In each of the past two years, Washington quarterback Kirk Cousins has signed fully-guaranteed contracts. Of course, those contracts had a duration of only one year each.

With Cousins rocketing toward the open market (efforts by his current team to conjure up a way to trade him notwithstanding), the question becomes whether the next contract he signs will be fully guaranteed, for the full duration of its four, five, or six years.

One team already is being pegged in league circles as having the willingness to do it: The Jets. If the Jets will do it, other suitors for Cousins may have no choice but to follow suit.

Teams typically resist fully-guaranteeing more than the first two years of a contract at signing, because outdated rules require the guarantee to be funded at signing.

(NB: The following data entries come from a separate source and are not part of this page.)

Simulation summary

Formula; Symmetry; Case; Functional; Mean density of states in a window of roughly ±0.2 eV centred on EF [states/eV per atom]; Mean carrier speed at the Fermi energy [10⁵ m/s]; Strain energy Es [meV atom⁻¹]; Tangential stress [GPa]
TiHfGe2; #38; +3% shear strain between [001] and [100]; PBEsol; 0.476; 3.848; 0.633; 0.312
First-principles data

hybrid DFT (HSE06) run on BaGa2As2 (P21/c) finished: volume = 26.0 Å³ per atom [measured: volume 25.62 Å³/atom (200 K, diffraction)]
Calculated properties

Boltzmann equation in r2SCAN gives Y4Mg3In14Sn3N24 [#143] a wave-like tunneling fraction of the lattice thermal conductivity at 300 K from the Boltzmann transport equation with r2SCAN of 6.00 % and an average relative linewidth ⟨Γ/ω⟩ at 300 K from the r2SCAN phonon Boltzmann equation of 1.10 %.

Computed values

| Crystal | Symmetry | Case | Theory | Remark | Net magnetic moment [μB/atom] |
|---|---|---|---|---|---|
| Cr2Ge2K2O7 | No. 1 | - | PBE+U | - | 0.00 |
| S2Te2VW | - | 2D slab | r2SCAN | - | 0.11 |
| ZrCrN2 | P-6m2 | - | MS2 | not the ground state | 0.73 |
| manganese thiophosphate | No. 12 | +1.5% [010] uniaxial strain | r2SCAN+rVV10 | - | 0.00 |
| C4FeNb5Rh10 | No. 83 | - | PBE | - | 0.17 |
| Mg2MnO6Ti | No. 123 | - | PBE+U | not the ground state | 0.31 |
| As2CoLi3O8 | No. 14 | - | r2SCAN | - | 0.14 |
| LiO4V2 | No. 11 | -1.5% [001] uniaxial strain | PBE+rVV10L | - | 0.43 |
| LiLa2FeO6 | R-3 | +1.2% biaxial strain in the (0001) plane | r2SCAN | - | 0.30 |
| L12 MnZn3 | No. 221 | - | PBEsol | not the ground state | 0.65 |
| Ca2MnO5Sc | No. 46 | - | PBE+U | - | 0.44 |
| PbVNAs | P3m1 | - | r2SCAN | - | 0.32 |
HSE06 run on trigonal CdSb2 in P-3m1 (remark: doubtful: it includes the strain energy of another functional's geometry) finished: structural energy difference relative to the I4122 form = 139.8 meV/atom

We ran PBEsol on the (010) surface of ordered CdS0.5Se0.5 in Pmc21, No. 26 (14.6 Å thick layer) and found that its computed minimum direct band gap is 1.049 eV.

We ran PBE on the (010) surface of YScInN3 in Imm2, No. 44 (9.5 Å thick layer) and found that its computed minimum direct band gap is 1.438 eV.

We ran HSE06@PBE on the (11-20) surface of TlNaF2 in R-3m, No. 166 (5.2 Å thick layer) and found that its computed minimum direct band gap is 3.648 eV.

We ran HSE06 on OI-HfO2 and found that its computed minimum direct band gap is 5.639 eV. Experiment gives HfO2 (monoclinic, P21/c) a smallest direct gap of 5.61 eV (powder, 300 K, diffuse reflectance).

DFT results

1. Hf3NiB2 (Amm2): GGA-PBE average volume per atom 14.1 Å³ per atom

Simulation summary

CaRuSi (space group P4/nmm); r²SCAN+rVV10; crystallographic density D_x: 4.74 g/cm^3; cohesive energy per atom: 5.28 eV atom⁻¹; DOS at the Fermi level: 0.34 per eV per atom
CeHf₂O₆ (space group Pmmn); r²SCAN+rVV10; total magnetic moment per atom: 0.00 μB/atom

Computed values

r²SCAN+D3(BJ) gives orthorhombic chlorogermane (#36) (at 2 GPa) (remark: doubtful) a hole effective mass (harmonic mean over directions) of 1.081 m0.
r2SCAN gives orthorhombic BaCr₂O₅ (#59) a maximum local spin moment of 1.592 μB.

Computed values

Within r2SCAN+rVV10, a (100)-oriented surface of TiAl4 in C2/m (7.2 Å thick) is found to have a density of states N(E) averaged over approximately EF ± 0.2 eV of 0.665 states/eV per atom.
A (110)-oriented surface of Li2AuGa in F-43m (6.5 Å thick) was studied in LDA, where its density of states N(E) averaged over approximately EF ± 0.2 eV equals 0.417 states/eV per atom.
A (010)-oriented surface of ZrGeSi in Fdd2 (9.1 Å thick) was studied in optB88-vdW, where its vacuum work function equals 3.5 eV.
Within LDA, Sb2SeSI2 in Pmc21 is found to have a directional harmonic mean hole mass ⟨1/mh*⟩⁻¹ of 0.685 m_e.
A (110)-oriented surface of Hf3TiC2N2 in P4mm (4.5 Å thick) was studied in PBE, where its surface energy σ equals 1.6 J/m².
Within LDA, delta′-niobium nitride in P63/mmc is found to have a cell length a of 2.942 Å, a lattice parameter c of 5.475 Å, a D_calc of 8.652 g/cm3, a nearest-neighbor distance averaged over all atoms of 2.181 Å and a closest atom–atom distance of 2.181 Å. When NbN (P63/mmc) is measured, a = 2.968, c = 5.535 Å (δ', anti-NiAs type, nominal formula, NbNx). When NbN (phase not stated) is measured, the density is 8.26 g/cm³ (pycnometry).
A neutral oxygen interstitial in NbCoSn in I-4m2 (-1.5% biaxial strain in the (001) plane, 24-atom supercell) was studied in PBE, where its computed widest gap in the density of states around EF equals 0.206 eV and its computed gap between the highest occupied and lowest unoccupied levels equals 0.148 eV.
Within vdW-DF, a gold-for-nickel substitution in L12 PdNi3 (with 8.33% gold) is found to have a density of states N(E) averaged over approximately EF ± 0.4 eV of 1.503 states/eV per atom, a near-EF spin polarization of -67.30 %, a total magnetization of the cell of 8.491 Bohr magnetons and a maximum local spin moment of 0.718 Bohr magnetons.
A silicon-for-phosphorus substitution (site 3 of 3) in Ga3BP3Sb in Pmm2 (on 1 of 12 sublattice sites) was studied in LDA, where its cell length a equals 3.654 Å, its b-axis length equals 3.796 Å, its lattice parameter c equals 10.98 Å, its doped-site bond distance d_avg, averaged over the 4 nearest neighbours equals 2.238 Å and its relative variation of the volume per atom equals 0.063 %.
Within vdW-DF-C09, a neutral boron vacancy defect (8-fold site) in LaB4C2 in Amm2 (28-atom supercell, elemental reference states) (remark: doubtful: it includes the strain energy of another functional's geometry) is found to have a defect formation energy of 0.5 eV.
Within PBE, a (0001)-oriented surface of rhombohedral indium oxide (4.8 Å thick) is found to have an ionization potential (IP) of 5.6 eV. Experimentally, In2O3 (Ia-3) has an ionisation energy of 8.15 eV.
An arsenic-for-tellurium substitution (next to 3 Ga) in Ge2SbGaTe5 in P3m1 (with 5% arsenic) was studied in rev-vdW-DF2, where its density of states N(E) averaged over approximately EF ± 0.4 eV equals 0.337 states/eV per atom.
Within LDA, a neutral copper interstitial in Mg2TiGeO6 in R3 (simulation box of 40 atoms) (remark: doubtful) is found to have a total magnetization of the cell of 0.394 Bohr magnetons and a maximum local spin moment of 0.090 Bohr magnetons.
BiSc3Se2Te4 in Pm was studied in SevenNet-0 (machine-learned potential), where its G_Hill equals 5.81 GPa, its aggregate Young's modulus Y (VRH) equals 14.24 GPa and its maximum phonon frequency at Γ (simulation cell) equals 214.3 cm^-1.
Within MACE-MPA-0 (machine-learned potential), ThAlPt2 in Cmcm is found to have a volume per atom of 20 Å³ per atom.
A neutral zirconium vacancy defect (site 2 of 2) in HfZr2Ti3N6 in P1 (36-atom supercell, elemental reference states) was studied in optB88-vdW (remark: doubtful: it includes the strain energy of another functional's geometry), where its defect formation energy equals 2.6 eV.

crystal & space group & case & theory & remark & result \\
\hline
Sr$_{2}$GeO$_{4}$ (strontium orthogermanate) & No. 14 & - & r2SCAN+D3(BJ) & - & calculated energy band gap 4.58 eV \\
Y-Hf-Pt-Zn compound YHfPt$_{4}$Zn$_{2}$ & No. 187 & - & PBEsol & - & elastic constant C$_{33}$ 246.0 GPa; elastic constant C$_{44}$ 49.01 GPa; VRH Poisson's ratio 0.352; longitudinal sound velocity v$_{l}$ (polycrystalline) 4.070 km s⁻¹; v$_{t}$ (polycrystal) 1.945 km s⁻¹; Debye characteristic temperature from elastic data 251.3 K \\
Ru$_{2}$SiP & No. 123 & - & RPA@r2SCAN & - & formation energy per atom -0.35 eV atom⁻¹ \\
Ti$_{3}$S$_{2}$Se$_{4}$ & No. 156 & - & sX-LDA & - & calculated energy band gap 0.00 eV \\
thortveitite-type indium germanate & - & +1.2% shear strain between [100] and [010] & HSE06 & - & mean distance to the closest neighbouring atom 1.811 angstrom; minimum first-shell distance around Ge 1.724 angstrom; longest Ge–neighbour distance in the first coordination sphere 1.754 angstrom \\
lithium lead iodide Li$_{2}$PbI$_{4}$ & No. 12 & - & SCAN & - & formation energy per atom -1.20 eV atom⁻¹ \\
CGe$_{7}$ & No. 156 & - & PBEsol & - & elastic constant C$_{33}$ 189.0 GPa; elastic constant C$_{44}$ 45.26 GPa; VRH Poisson's ratio 0.239; H$_{V}$ (empirical estimate) 7.414 GPa; longitudinal sound velocity v$_{l}$ (polycrystalline) 5.157 km s⁻¹; v$_{t}$ (polycrystal) 3.019 km s⁻¹ \\
Cu3Au-type TiIr$_{3}$ & - & - & r2SCAN & - & formation energy per atom -0.79 eV atom⁻¹ \\
ordered Mg$_{0.75}$Zn$_{0.25}$O & No. 12 & -0.8% biaxial strain in the (010) plane & LDA & - & calculated minimum vertical band gap 3.879 eV \\
barium lanthanum tantalum oxide Ba$_{2}$LaTaO$_{6}$ & No. 148 & +0.8% uniaxial strain along [1-100] & r2SCAN-L & doubtful: the cells may differ in a second way, such as a distortion that only some of them made, so their differences needn't come from the stated change & calculated minimum vertical band gap 3.889 eV \\
Cs2Na2HgSb2 & R-3m & - & LDA & - & electron band mass 0.26 m0 \\
zinc copper chloride ZnCu$_{2}$Cl$_{4}$ & No. 121 & at 16 GPa & PET-OMat-S (machine-learned potential) & - & V/N 16.7 Å³/atom \\
MgScAlS4 & Imma & - & PBEsol & without LO-TO splitting & highest-frequency Γ mode without LO–TO splitting 420 cm^-1 \\
calcium gallium telluride CaGa$_{2}$Te$_{4}$ & No. 66 & - & PET-OMat-S (machine-learned potential) & - & formation energy per atom -0.69 eV atom⁻¹ \\
BaSrPt2O6 & Amm2 & - & DD-r2SCANH & - & calculated minimum vertical band gap 2.566 eV \\
TiMoPtCu & Pmmm & - & PBEsol & - & formation energy per atom -0.32 eV atom⁻¹ \\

calcite-type sodium nitrate, +1.5% (0001) biaxial strain by PBEsol → volume 13 Å³/atom; vs observed: unstrained NaNO3 (R-3c): volume 12.28 Å³/atom (diffraction)
titanium orthosilicate (F-43m, cubic), under +2.4% shear between [110] and [001] by HSE06 (remark: doubtful: it includes the strain energy of another functional's geometry) → energy relative to the unstrained cell 1.489 meV/atom
SbVSe4, sheet, +0.8% uniaxial strain in its plane, at right angles to a shortest lattice vector by PBEsol → density of states within about 0.2 eV of the Fermi level 0.497 states/eV per atom, largest spin moment on one atom 0.380 μB, energy relative to the unstrained cell 0.197 meV/atom, uniaxial stress, positive in tension 0.318 N/m
HgZnBiBr (P3m1) by PBE → energy of formation -0.2 eV/atom
SnHfO4 (P4/nbm, tetragonal) by GLLB-SC (remark: doubtful) → hole mass (harmonic mean over directions) 1.472 m_e
AgY2O4 (I4/mmm, tetragonal) by PET-OMAD-S (machine-learned potential) → volume 13 Å³/atom
rock-salt lanthanum nitride, uniaxially strained by -2.4% along [001] by r2SCAN+rVV10 → energy relative to the unstrained cell 6.735 meV/atom, uniaxial stress, positive in tension -4.754 GPa
Li2Ga (P-62m) by r2SCAN (remark: doubtful) → mean distance to the nearest neighbour 2.668 Å, lattice constant a 7.826 Å, mean distance from the Li site to its first shell of neighbours 2.845 Å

First-principles data

At the PET-MAD-S 1.6+D3(BJ) (machine-learned potential) level, SrGeF6 (R-3m) shows a Hill shear modulus of 28.37 GPa, a polycrystalline Young's modulus (Hill) of 74.91 GPa, a C11 of 101.9 GPa, a C12 of 61.54 GPa, a C13 of 36.79 GPa and a C33 of 152.7 GPa.
At the PBEsol level, NiGeO3 (R-3) shows a Hill shear modulus of 95.95 GPa, a polycrystalline Young's modulus (Hill) of 249.8 GPa, a C11 of 371.6 GPa, a C12 of 162.1 GPa, a C13 of 133.2 GPa and a C33 of 302.8 GPa.
At the MACE-MPA-0 (machine-learned potential) level, Ti4GaSi (I422) shows a Hill shear modulus of 55.67 GPa, a polycrystalline Young's modulus (Hill) of 147.8 GPa, a C11 of 213.3 GPa, a C12 of 133.5 GPa, a C13 of 99.70 GPa and a C33 of 202.2 GPa.
At the SevenNet-0 (machine-learned potential) level, HfRuRhIn (F-43m) shows a Hill shear modulus of 37.37 GPa, a polycrystalline Young's modulus (Hill) of 105.2 GPa, a C11 of 217.0 GPa, a C12 of 177.0 GPa, a C44 of 56.80 GPa and a polycrystalline Poisson's ratio ν (Hill average) of 0.408.
At the PET-MAD-S 1.6 (machine-learned potential) level, AgCd2Ga (R3m) shows a Hill shear modulus of 8.23 GPa, a polycrystalline Young's modulus (Hill) of 23.63 GPa, a C11 of 77.57 GPa, a C12 of 53.45 GPa, a C13 of 56.59 GPa and a C33 of 69.16 GPa.
At the PBEsol level, Cd2Hg2SeS3 (C2) shows a Hill shear modulus of 16.06 GPa, a polycrystalline Young's modulus (Hill) of 44.14 GPa, a maximum phonon frequency at Γ (simulation cell) of 278.4 cm-1, a mixing enthalpy with respect to I-42d CdHgSe2 and I-42d CdHgS2 of 2.901 meV atom⁻¹, a polycrystalline Poisson's ratio ν (Hill average) of 0.374 and a polycrystalline longitudinal sound velocity of 3.520 km/s.
According to EAM (force field), Ta5Pt (Cmmm) has a Hill shear modulus of 61.26 GPa, a polycrystalline Young's modulus (Hill) of 165.9 GPa, a polycrystalline Poisson's ratio ν (Hill average) of 0.354, a polycrystalline longitudinal sound velocity of 3.985 km/s, a transverse sound velocity vt of the polycrystalline aggregate of 1.896 km/s and an elastic Debye temperature θD of 242.9 K.
According to PET-OMAD-S (machine-learned potential), K3LaY2Te6 (C2/m) has a Hill shear modulus of 15.03 GPa, a polycrystalline Young's modulus (Hill) of 38.15 GPa, a maximum phonon frequency at Γ (simulation cell) of 163.9 cm-1, a mixing enthalpy with respect to R-3m KLaTe2 and R-3m KYTe2 of 1.333 meV atom⁻¹, a polycrystalline Poisson's ratio ν (Hill average) of 0.270 and a polycrystalline longitudinal sound velocity of 3.186 km/s.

DFT results

Crystal & Case & Method & Remark & Activation energy of the reverse reaction from the separately adsorbed products [eV] \\
\hline
the reaction MoO2Br2* → MoO2Br* + Br* on Mo(110) precovered with 10.7 O per nm² & 1.12 nm² cell & rev-vdW-DF2 & this method missed its lab check on clean surfaces' barriers; the layer rearranges into a higher form than its reference, and a lower one may exist; the layer has a lower arrangement that the search missed; the barrier may be too high, as the path starts above the reactants' lowest state & 1.26 \\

| crystal | functional | Mo-I distance in the transition state (breaking bond) [Å] | magnitude of the transition state's imaginary frequency (rigid slab) [cm-1] | net Bader charge on the adsorbate in the transition state [e] | zero-point correction to the forward barrier [eV] |
|---|---|---|---|---|---|
| *MoI3 → *MoI2 + *I over Mo(321) | rev-vdW-DF2 | 4.21 | 20 | -1.15 | 0.00 |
Computed values

C12H6O2Br4 (C2) | r2SCAN+rVV10 | electrons per atom (filled shells, C 2p) 2.7 | band centre from the valence band top (filled shells, C 2p) -5.47 eV | electrons per atom (filled shells, H 1s) 0.6 | band centre from the valence band top (filled shells, H 1s) -6.85 eV | electrons per atom (filled shells, O 2p) 4.6 | band centre from the valence band top (filled shells, O 2p) -5.89 eV
Hf2V2C3 (#12) | r2SCAN meta-GGA | electrons per atom (filled shells, Hf 5d) 2.9 | electrons per atom (filled shells, V 3d) 3.8 | band centre from the Fermi level (filled shells, V 3d) -2.71 eV | electrons per atom (filled shells, C 2p) 3.3 | band centre from the Fermi level (filled shells, C 2p) -3.93 eV
ScCrNbO6 (#163) | r2SCAN+U | electrons per atom (filled shells, O 2p) 4.9 | band centre from the valence band top (filled shells, O 2p) -2.96 eV
La4RhSi3 (#25) | r2SCAN meta-GGA | electrons per atom (filled shells, Si 3p) 2.8 | band centre from the Fermi level (filled shells, Si 3p) -2.58 eV
ZnTiN2 (I-42d) | r2SCAN meta-GGA | electrons per atom (filled shells, Zn 3d) 9.9 | band centre from the valence band top (filled shells, Zn 3d) -5.33 eV | electrons per atom (filled shells, Ti 3d) 2.2 | band centre from the valence band top (filled shells, Ti 3d) -2.26 eV | electrons per atom (filled shells, N 2p) 4.4 | band centre from the valence band top (filled shells, N 2p) -2.15 eV
K4La3BiO8 (#166) | r2SCAN meta-GGA | electrons per atom (filled shells, K 3p) 5.9 | band centre from the valence band top (filled shells, K 3p) -12.96 eV | electrons per atom (filled shells, La 5d) 1.2 | band centre from the valence band top (filled shells, La 5d) -2.10 eV | electrons per atom (filled shells, La 4f) 0.2 | band centre from the valence band top (filled shells, La 4f) -1.25 eV
Y5Sn2Sb2 (Cmce) | r2SCAN+rVV10 | electrons per atom (filled shells, Sb 5s) 1.5 | band centre from the Fermi level (filled shells, Sb 5s) -9.74 eV | electrons per atom (filled shells, Sb 5p) 3.9 | band centre from the Fermi level (filled shells, Sb 5p) -2.91 eV
ScCu6Ga4 (#187) | r2SCAN meta-GGA | electrons per atom (filled shells, Sc 3d) 1.9 | band centre from the Fermi level (filled shells, Sc 3d) -1.67 eV | electrons per atom (filled shells, Cu 3d) 9.7 | band centre from the Fermi level (filled shells, Cu 3d) -3.51 eV | electrons per atom (filled shells, Ga 4s) 1.3 | band centre from the Fermi level (filled shells, Ga 4s) -6.92 eV
C21H14BrNO (#2) | r2SCAN+rVV10 | electrons per atom (filled shells, N 2p) 3.6 | band centre from the valence band top (filled shells, N 2p) -3.74 eV | electrons per atom (filled shells, Br 4p) 5.0 | band centre from the valence band top (filled shells, Br 4p) -3.29 eV
KCu(SO4)2 (P-1) | r2SCAN meta-GGA | electrons per atom (filled shells, O 2p) 4.8 | band centre from the valence band top (filled shells, O 2p) -2.91 eV
Sc6CoPt5 (#65) | r2SCAN meta-GGA | electrons per atom (filled shells, Sc 3d) 1.8 | band centre from the Fermi level (filled shells, Sc 3d) -2.86 eV | electrons per atom (filled shells, Co 3d) 7.8 | band centre from the Fermi level (filled shells, Co 3d) -2.20 eV | electrons per atom (filled shells, Pt 5d) 9.0 | band centre from the Fermi level (filled shells, Pt 5d) -3.90 eV
Sc4FeRh5 (#123) | r2SCAN meta-GGA | electrons per atom (filled shells, Sc 3d) 1.8 | band centre from the Fermi level (filled shells, Sc 3d) -2.75 eV | electrons per atom (filled shells, Fe 3d) 6.4 | band centre from the Fermi level (filled shells, Fe 3d) -4.24 eV | electrons per atom (filled shells, Rh 4d) 8.4 | band centre from the Fermi level (filled shells, Rh 4d) -2.98 eV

It’s a protection that was put in place to benefit players at a time when there were concerns about the ability of teams to make ends meet. Now, to borrow a line from Eddie Murphy, the ends are meeting like a mutherf--cker.

Three years ago, the Dolphins fully guaranteed the first three years of Ndamukong Suh’s contract. That same year, the Jets signed Darrelle Revis to a contract that contained fully-guaranteed salaries for 2015 and 2016, with $6 million of his 2017 salary fully guaranteed at signing.

So the Jets, at least once before, have departed from the standard reluctance to fully guarantee at signing more than two years of pay. Will they, or anyone else, do it into the fourth year or beyond with Cousins?

Apart from the unprecedented nature of the gesture is the question of its actual value to the player. Franchise quarterbacks rarely lose their fastball or suffer career-ending injuries. Most end up either finishing a long-term deal completely or having it torn up and replaced by a bigger deal before it expires.

As a result, Cousins could shrug at that term and say, for example, “I’d rather have a term that guarantees me a fixed percentage of the salary cap beyond year two.”

However it plays out, the man who became an unlikely trailblazer regarding the value of going year-to-year under the franchise tag could carve a new path for NFL players, either by getting a fully-guaranteed contract, securing out-year salaries based on a percentage of the cap, or both.